Please quote my entire post if you are going to argue against my post, I never said strip the freedom and force the player down a linear questline (even though the Elder Scrolls are little more that a bunch of singular linear questlines bundled together in one game rather than one big branching questline) however if your idea of what an RPG should be is little more than a giant sandbox then how are the Elder Scrolls games any different from games like GTA or Saints Row?
Sorry for that I take only one comment of your post. It was separated paragraph so I though it was divided comment.
My idea about RPG is not only blanket sandbox with unlimited freedom. It's huge sandbox which actually is living world which reacts and is affected by your and NPC's deeds. You have character which you have created by yourself, you have right to go all over the world (not forced to stay on roads and paths etc.) You decide what you do, what you wear and how's your character's moral, religion, history and living style. It's important that you have world which is worth and enjoying to explore without quests. World has to be large because travelling between cities should take time and give you a chance to see many things between them. Some quest you do you write in your head and some are written in the game. NPC's should do their doings without player and they should have some kind of personality (even a small one). I don't know the Saints Row so I can't say anything for that, but GTA is far different than RPG. GTA is action-crime-game. In it you have no customized character, no first person look, no skills, no attributes (only health), blanked world which is not affected more than cars burning and police running after you. Quests has no storyline or anything like that they are just like kill "x"-number of people with "x"-gun. I can't even understand how you can compare GTA to TES, there's so big difference.

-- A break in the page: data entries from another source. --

Calculated properties

| compound | space group | system | method | remark | result | measured |
|---|---|---|---|---|---|---|
| BeTe3 | P-421m | - | PBEsol | doubtful: the cell is unstable against strain in DFT | C$_{11}$ 38.84 GPa; C$_{12}$ 68.62 GPa; C$_{13}$ 18.19 GPa; C$_{33}$ 24.80 GPa; C$_{44}$ 3.55 GPa | - |
| Sr$_2$RuZrO$_6$ | P4/mmm, no. 123 | at 8 GPa | PBE | - | atomic volume 12.9 Å³ per atom | - |
| Hg4CBr4 | I4/mmm | on the lattice of Cd4CBr4 | PBE | doubtful | mean density of states in a window of roughly ±0.2 eV centred on E$_F$ 0.167 states/eV per atom | - |
| NbW$_2$CN$_2$ | P3m1, no. 156 | at 8 GPa | PBEsol | - | atomic volume 12.0 Å³ per atom | - |
| CoAg$_2$Cu | Pmm2, no. 25 | under biaxial strain of +1.5% in the (001) plane | PBEsol | - | atomic volume 14.1 Å³ per atom | - |
| L12 Pt$_3$Sn | - | - | PBE | - | Θ$_D$ (elastic) 243.0 K | - |
| hexagonal CdTe | - | - | HSE06 | - | theoretical minimum vertical band gap 1.421 eV | CdTe (P63mc): band gap = 1.47 eV (film, UV-Vis absorption) |
| ScAlNb$_2$O$_8$ | C222, no. 21 | under biaxial strain of +1.2% in the (010) plane | r2SCAN | doubtful | CBM effective mass 0.53 mₑ | - |
| In$_4$Ga$_3$P$_2$As$_5$ | R3m, no. 160 | under biaxial strain of -2.4% in the (0001) plane | PBE | - | strain-induced change in total energy 11.83 meV/atom; mean in-plane stress σ$_∥$ (positive = tensile) -3.062 GPa | - |
| ZnCuRh$_4$O$_8$ | F$\bar{4}$3m, no. 216 | - | PBE+U | - | atomic volume 11.3 Å³ per atom | - |
| LiY3Pd2Ag2 | R-3m | - | PBE | - | atomic volume 23.4 Å³ per atom | - |
| Fe$_2$PS$_5$ | Imma, no. 74 | - | PBEsol | - | mean density of states in a window of roughly ±0.4 eV centred on E$_F$ 0.701 states/eV per atom; spin polarization near the Fermi level -6.06 %; largest on-site spin moment 0.863 μ_B | - |
| Pb$_2$SnTiO$_6$ | Pmm2, no. 25 | +2.25% [100]/[001] shear strain | PBE | doubtful | hole effective mass m$_h$* harmonically averaged over directions 0.691 mₑ | - |
| CdCl2-type NiI$_2$ | - | - | rev-vdW-DF2 | not the ground state | ρ 5.985 g/cm³; average nearest-neighbor distance 2.722 Å; a-axis lattice constant 3.919 Å; c lattice constant 19.56 Å; ⟨d⟩ from the I site to its 3 NNs 2.722 Å | density = 5.83 g/cm³ (hexagonal), a = 3.892 Å (CdCl2 type) |
| HfZr$_3$S$_8$ | Pmm2, no. 25 | - | PBE | doubtful | hole effective mass m$_h$* harmonically averaged over directions 0.367 mₑ | - |
| BaFe$_2$P$_2$O$_8$ | P$\bar{1}$, no. 2 | uniaxial [010] strain of +2.4%, laterally clamped | PBE | - | largest on-site spin moment 3.583 μ_B; strain-induced change in total energy 3.176 meV/atom; uniaxial stress σ (positive in tension) 3.671 GPa | unstrained BaFe2P2O8 (R-3): ordered moment = 5 μB (for Fe, powder neutron diffraction) |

True sandbox is not really good representation of freedom in roleplaying.
Good free-roleplying should let you do a lot of different things, but clearly let you know how your actions have affected the world and what the consequences are. You are free do to anything within the laws of game's universe.
True sandbox is... your actions are meaningless because nothing you do ever matters because you have no boundaries. You are beyond any rules because you set them. True sandbox can never really be a game. It's more of game engine.
To put it in context of old school pen & paper role playing, sandbox is basically pen and paper. You can choose to write whatever rules you want, or draw a happy face, or do nothing. For it to be a game, there must be a set of rules (restrictions and boundaries) that you are willing to follow.
Then we have different perception of sandbox. Of course it has laws, order and rules. It can be that we understand the term "sandbox" in different way I think. You seem to think about it a little blanket when I have my idea by only real sandbox games I have ever played - TES. I'm more like old school gamer and actually TES is only game series I have watched since they abandoned to continue Age of Empires.